**EXCERPTED PASSAGE:**
1. Excellent interview with Andrew Gelman

2. Other thoughts on the Scott book (see last post) from Henry Farrell and the Understanding Society blog

3. George Clooney: midwife for a nation? (file under “Good Grief”)

4. The cult that cures

6 Responses

  1. Celebrity advocates in general get terrible abuse in the blogosphere, often for not understanding issues. That’s fine. It becomes a problem when people assume that because someone is famous for a different reason, they cannot understand something completely different.

    I used to make that assumption. Then I heard Geldof speak at the launch of the Commission for Africa’s second report. He was easily the best, most intelligent and most incisive speaker there.

    None of this relates to the Clooney issue, though.

  2. How did this become about which Westerner is more qualified to midwife Sudan? What’s absurd is the idea that a Hollywood actor or an academic professor (or anyone who has not lived and acted in and breathed Sudanese politics for even a fraction of its war-torn history) could play a meaningful role in the birth of a nation.

**WORK INSTRUCTION:**
Using the list of links and the responses that follow it, answer these questions.
1. With whom is the interview described as "Excellent"?
2. What number of responses does the heading give?
3. At the launch of which report did the writer of the first response hear Geldof speak?

**EXTRACTED INFORMATION:**
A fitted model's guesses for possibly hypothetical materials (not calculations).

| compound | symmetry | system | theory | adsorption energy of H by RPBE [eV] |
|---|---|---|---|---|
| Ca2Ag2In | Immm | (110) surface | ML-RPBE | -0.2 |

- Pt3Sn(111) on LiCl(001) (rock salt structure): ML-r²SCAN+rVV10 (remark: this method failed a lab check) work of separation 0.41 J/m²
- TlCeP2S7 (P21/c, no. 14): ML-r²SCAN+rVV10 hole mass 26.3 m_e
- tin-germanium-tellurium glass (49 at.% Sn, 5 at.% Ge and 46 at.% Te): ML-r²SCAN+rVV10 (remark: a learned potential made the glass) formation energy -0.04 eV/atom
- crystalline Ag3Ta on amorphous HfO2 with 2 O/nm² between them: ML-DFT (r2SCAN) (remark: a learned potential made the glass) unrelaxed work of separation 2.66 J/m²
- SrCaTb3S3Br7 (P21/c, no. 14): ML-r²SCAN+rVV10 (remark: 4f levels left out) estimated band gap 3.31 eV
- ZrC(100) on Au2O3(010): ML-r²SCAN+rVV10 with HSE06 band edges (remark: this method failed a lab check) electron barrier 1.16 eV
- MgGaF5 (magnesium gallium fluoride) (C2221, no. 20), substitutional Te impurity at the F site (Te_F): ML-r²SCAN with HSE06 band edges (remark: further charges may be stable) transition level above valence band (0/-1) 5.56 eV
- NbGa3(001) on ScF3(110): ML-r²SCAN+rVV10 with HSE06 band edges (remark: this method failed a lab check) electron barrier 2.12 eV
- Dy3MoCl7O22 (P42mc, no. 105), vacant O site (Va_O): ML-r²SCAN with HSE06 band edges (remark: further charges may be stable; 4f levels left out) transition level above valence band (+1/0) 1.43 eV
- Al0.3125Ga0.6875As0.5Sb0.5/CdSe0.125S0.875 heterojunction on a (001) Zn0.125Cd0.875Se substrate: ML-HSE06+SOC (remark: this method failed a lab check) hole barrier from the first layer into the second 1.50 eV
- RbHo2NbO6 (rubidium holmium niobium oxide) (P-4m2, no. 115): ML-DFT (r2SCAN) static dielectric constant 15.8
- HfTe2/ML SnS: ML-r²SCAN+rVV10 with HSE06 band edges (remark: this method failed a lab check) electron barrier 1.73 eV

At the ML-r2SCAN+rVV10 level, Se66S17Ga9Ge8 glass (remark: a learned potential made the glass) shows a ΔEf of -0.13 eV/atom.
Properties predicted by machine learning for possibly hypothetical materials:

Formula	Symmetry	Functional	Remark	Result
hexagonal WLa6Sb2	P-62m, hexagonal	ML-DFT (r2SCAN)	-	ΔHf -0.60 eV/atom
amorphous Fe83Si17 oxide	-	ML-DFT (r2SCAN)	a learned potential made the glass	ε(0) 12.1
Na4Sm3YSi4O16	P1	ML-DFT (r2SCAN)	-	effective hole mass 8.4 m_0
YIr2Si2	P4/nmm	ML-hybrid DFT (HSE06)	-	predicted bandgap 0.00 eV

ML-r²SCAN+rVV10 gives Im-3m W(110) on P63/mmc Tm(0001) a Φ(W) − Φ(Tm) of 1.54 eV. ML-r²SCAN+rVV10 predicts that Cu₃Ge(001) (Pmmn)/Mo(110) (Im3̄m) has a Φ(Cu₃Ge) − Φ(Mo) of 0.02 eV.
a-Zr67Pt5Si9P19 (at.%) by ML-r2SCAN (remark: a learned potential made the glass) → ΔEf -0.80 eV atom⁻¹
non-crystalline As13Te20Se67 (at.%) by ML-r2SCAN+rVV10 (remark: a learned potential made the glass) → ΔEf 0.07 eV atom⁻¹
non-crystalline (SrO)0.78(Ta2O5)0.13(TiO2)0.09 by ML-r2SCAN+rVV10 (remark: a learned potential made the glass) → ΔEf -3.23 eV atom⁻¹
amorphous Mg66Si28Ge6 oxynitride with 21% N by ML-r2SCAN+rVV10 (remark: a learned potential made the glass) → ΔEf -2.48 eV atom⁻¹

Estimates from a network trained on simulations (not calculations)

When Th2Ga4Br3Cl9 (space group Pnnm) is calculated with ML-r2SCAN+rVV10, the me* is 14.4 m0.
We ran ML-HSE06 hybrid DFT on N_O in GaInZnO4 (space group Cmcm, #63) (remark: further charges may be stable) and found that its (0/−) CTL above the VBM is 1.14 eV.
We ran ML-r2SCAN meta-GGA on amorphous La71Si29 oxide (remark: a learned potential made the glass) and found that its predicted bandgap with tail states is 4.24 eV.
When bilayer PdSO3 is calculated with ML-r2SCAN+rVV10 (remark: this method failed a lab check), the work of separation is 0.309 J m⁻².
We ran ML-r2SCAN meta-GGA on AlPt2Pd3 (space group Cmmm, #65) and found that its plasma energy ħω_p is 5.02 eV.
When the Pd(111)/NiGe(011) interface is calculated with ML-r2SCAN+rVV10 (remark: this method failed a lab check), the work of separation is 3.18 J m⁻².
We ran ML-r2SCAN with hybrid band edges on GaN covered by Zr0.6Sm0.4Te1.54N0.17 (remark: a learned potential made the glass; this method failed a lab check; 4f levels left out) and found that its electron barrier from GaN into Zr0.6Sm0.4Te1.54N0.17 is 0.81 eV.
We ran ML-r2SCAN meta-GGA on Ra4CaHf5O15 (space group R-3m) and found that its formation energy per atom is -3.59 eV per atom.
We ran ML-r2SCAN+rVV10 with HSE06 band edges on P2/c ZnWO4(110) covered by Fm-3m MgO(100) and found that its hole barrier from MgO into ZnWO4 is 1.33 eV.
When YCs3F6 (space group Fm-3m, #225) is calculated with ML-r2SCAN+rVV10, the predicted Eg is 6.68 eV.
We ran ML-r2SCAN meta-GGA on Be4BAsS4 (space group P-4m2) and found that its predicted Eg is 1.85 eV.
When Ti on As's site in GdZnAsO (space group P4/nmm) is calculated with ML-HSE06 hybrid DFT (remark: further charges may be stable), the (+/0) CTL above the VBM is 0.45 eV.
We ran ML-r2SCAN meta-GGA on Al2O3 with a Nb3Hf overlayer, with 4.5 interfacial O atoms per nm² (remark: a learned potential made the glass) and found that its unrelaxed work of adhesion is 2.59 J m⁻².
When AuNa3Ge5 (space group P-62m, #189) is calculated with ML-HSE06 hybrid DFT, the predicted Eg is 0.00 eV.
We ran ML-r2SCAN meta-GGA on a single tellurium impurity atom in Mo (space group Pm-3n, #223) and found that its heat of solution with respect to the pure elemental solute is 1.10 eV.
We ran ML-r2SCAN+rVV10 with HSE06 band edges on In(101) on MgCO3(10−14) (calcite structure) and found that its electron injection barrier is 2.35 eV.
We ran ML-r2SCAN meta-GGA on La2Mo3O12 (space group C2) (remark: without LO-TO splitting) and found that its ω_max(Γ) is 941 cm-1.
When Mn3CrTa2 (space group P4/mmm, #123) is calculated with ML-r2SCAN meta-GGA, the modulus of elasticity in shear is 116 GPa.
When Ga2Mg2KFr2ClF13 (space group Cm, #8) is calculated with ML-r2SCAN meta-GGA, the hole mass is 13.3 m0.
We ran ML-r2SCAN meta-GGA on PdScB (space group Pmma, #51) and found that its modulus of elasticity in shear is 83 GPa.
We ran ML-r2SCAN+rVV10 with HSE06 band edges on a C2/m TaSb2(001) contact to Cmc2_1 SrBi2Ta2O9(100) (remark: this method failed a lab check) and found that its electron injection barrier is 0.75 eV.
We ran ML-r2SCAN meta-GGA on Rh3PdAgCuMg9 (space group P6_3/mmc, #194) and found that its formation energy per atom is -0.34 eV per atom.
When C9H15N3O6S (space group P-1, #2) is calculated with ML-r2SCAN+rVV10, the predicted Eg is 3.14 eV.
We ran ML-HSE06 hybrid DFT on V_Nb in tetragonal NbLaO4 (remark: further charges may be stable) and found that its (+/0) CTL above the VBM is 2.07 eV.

**WORKED SOLUTION:**
1. Andrew Gelman
2. 6
3. The Commission for Africa's second report